◆ **WHAT TO WORK ON**
In the listing below, count each line that contains "volume". The reply is that count and nothing else.

◆ **INPUT MATERIAL**
-------------------------

Computed values

Ir₃Mg₂Sb (P3̄m1, trigonal) by vdW-DF-cx -> average volume per atom 15.4 A^3/atom
GeCl3 (R-3) by r²SCAN+D3(BJ) -> heat of formation -1.07 eV/atom
tetragonal HfO₃Sr (I4/mcm, tetragonal), +3% biaxial strain in the (100) plane by DFT-r2SCAN -> average volume per atom 14.2 A^3/atom
Cu2HgSiSe4 (I-42m), -4.5% biaxial strain in the (001) plane, other dimensions held by DFT-PBEsol -> elastic strain energy 47.86 meV per atom, average of the two in-plane principal stresses (tension taken as positive) -8.619 GPa
Sc2C (P-3m1), +0.5% biaxial strain in the (0001) plane by DFT-PBEsol -> min. optical phonon freq. at Γ (imag. as negative) 209.4 cm-1
Pd₂TiZn (I4/mmm, tetragonal) by DFT-HSE06 -> density of electronic states g(E) within roughly 0.2 eV on either side of the Fermi level 0.227 states/eV per atom, average electron speed at the Fermi level 3.194 10⁵ m/s
Nb2VMn3 (P4/mmm) by MACE-MPA-0 (machine-learned potential) -> average volume per atom 13.7 A^3/atom
CuInMgS₄Zn (I4̄, tetragonal) by revPBE0 -> calculated VBM–CBM gap 3.00 eV
AlGaIn₂Se₂Te₂ (P1, triclinic) by MS0 (remark: doubtful: it includes the strain energy of another functional's geometry) -> heat of formation -0.43 eV/atom
NbW5V2 (I4/mmm) by DFT-PBEsol -> calculated VBM–CBM gap 0.00 eV
LiNbOsSi (F4̄3m, cubic) by N12 -> min. optical phonon freq. at Γ (imag. as negative) 217.7 cm-1
HfSi (Cmcm, orthorhombic), on the lattice of TiSi by DFT-HSE06 -> density of electronic states g(E) within roughly 0.2 eV on either side of the Fermi level 0.189 states/eV per atom, average electron speed at the Fermi level 6.535 10⁵ m/s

Calculated properties

- tetragonal CeC<sub>2</sub>: r²SCAN0 formation energy -0.36 eV per atom [measured: formation enthalpy -97.1 kJ/mol (tetragonal, 298 K)]
- PbBrF (P4/nmm): PBE0 calculated least direct gap 4.25 eV
- AlB2-type CrB<sub>2</sub>: HSE06 spin moment of Cr 2.35 μB [measured: ordered moment 0.5 μB (hexagonal C32 (AlB2-type), single crystal, for Cr, neutron scattering)]
- half-Heusler ZrNiSn (F-43m): RPBE elastic constant C33 219 GPa, elastic constant C44 64.4 GPa, elastic constant C66 64.4 GPa
- B2 TiOs: optB86b-vdW formation energy -0.72 eV per atom
- CeVO<sub>4</sub> (#141): r²SCAN+U, Reuss's bound, as under hydrostatic pressure bulk modulus 110 GPa [measured: bulk modulus 112 GPa (powder, high-pressure XRD)]
- bcc Ba: HSE06+D3 Debye temperature 108 K [measured: Debye temperature 110 K (low temperature)]
- TiN: PBEsol elastic constant C33 648 GPa, elastic constant C44 171 GPa, elastic constant C66 171 GPa [measured: C44 163 GPa (cubic)]
- B1 YN: B3LYP volume 14.9 Å³ per atom [measured: volume 14.65 Å³/atom (diffraction)]
- zinc-blende ZnS: PBE volume 20.2 Å³ per atom [measured: volume 19.09 Å³/atom (diffraction)]
- Au<sub>2</sub>HfAl (#225): HSE06 lattice constant a 6.582 Å [measured: a = 6.55 Å (Cu2AlMn type, from two-phase alloy of this nominal composition, X-ray powder diffraction)]
- Ba<sub>2</sub>GdInSe<sub>5</sub> (#36): BEEF-vdW volume 31.7 Å³ per atom [measured: volume 29.57 Å³/atom (153 K, diffraction)]
- cubic SiP<sub>2</sub>O<sub>7</sub> (#205): optB86b-vdW volume 11.3 Å³ per atom [measured: SiP2O7 (P21/c): volume 10.88 Å³/atom (diffraction)]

-------------------------

◆ **EXPECTED ANSWER**
7